Basically, this is the same as queries, but for data that is bigger and that is relevant for a longer period of time. This is in contrast with queries, that are smaller but are distributed on the network faster(2).

The kind of data that should be used for this is data that is not often changed, that is, not dynamic. For example, web pages that do not change often is something that could be considered as "static" data. If the data has to be generated "on-the-fly" (dynamic), then you should send a query that will initiate a two-way data transfer instead[1].

The Network as a Database

Let's say you have some data that you want to be distributed and kept in the database by as many computers as possible, then you need to distribute static data. Then, all computers that will keep that data will become a "duplicate" of you, and you will also become the "duplicate" of the rest of the network. The advantage of this is that each computer will have locally a copy of your data and won't need to ask you "Do you have that data, and if so, can you give me a copy?".

So, the network somehow becomes a database, where each node has a copy of the same data as all the other nodes(3).

How Static Data is distributed

Because static data is substantially bigger than queries, we cannot afford to send all the static data from a node to all its adjacent nodes. So, uploading static data from a node to another node has to be a two-step process.
The first step is to ask "do you already have that data". Actually, it is "Here's a list of what I have. What do you want?". Then, the other node will reply with a list of the data it wants.
Then, the second step is to actually upload the requested data from one node to the other one.
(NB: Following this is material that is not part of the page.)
According to LDA (VWN), V$_{3}$Ti$_{3}$C$_{2}$N$_{4}$ (P3m1) has a calculated band gap E$_{g}$ of 0.00 eV.
At the HSE06 level, In$_{2}$CuNb (P4/mmm) shows a DOS near E$_{F}$ (about ±0.2 eV) of 0.200 states/eV per atom, a mean Fermi velocity ⟨v$_{F}$⟩ of 7.813 10⁵ m/s, a G$_{Hill}$ of 65.30 GPa, a modulus of elasticity (Hill average) of 165.8 GPa, an elastic tensor component C$_{11}$ of 198.7 GPa and an elastic tensor component C$_{12}$ of 70.68 GPa.
According to r2SCAN+D3(BJ), Pt$_{2}$SnS$_{2}$Te$_{4}$ (C2/m) has a formation energy from the elements of -0.43 eV atom⁻¹.
According to r²SCAN, SnNiSrN (P4/nmm) has a formation energy from the elements of -0.46 eV atom⁻¹.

You have to note though that a node can never ask "I want this data" without being offered the chance to download it (from the list of "Here's what I have"). Thus, distributing static data is a passive process, as a node doesn't need to "trigger" some action to receive static data(4).

Identifying Static Data

Already, we have a huge problem: how can we identify uniquely some static data "packet"(5)? Remember that the network is a distributed one, so no node can control all the creation of the keys that will uniquely identify the static data packet. From one point in the network, there is no safe way to verify that the "key" you want to create is not already used, or to ensure that no other node will use the same key for a different packet.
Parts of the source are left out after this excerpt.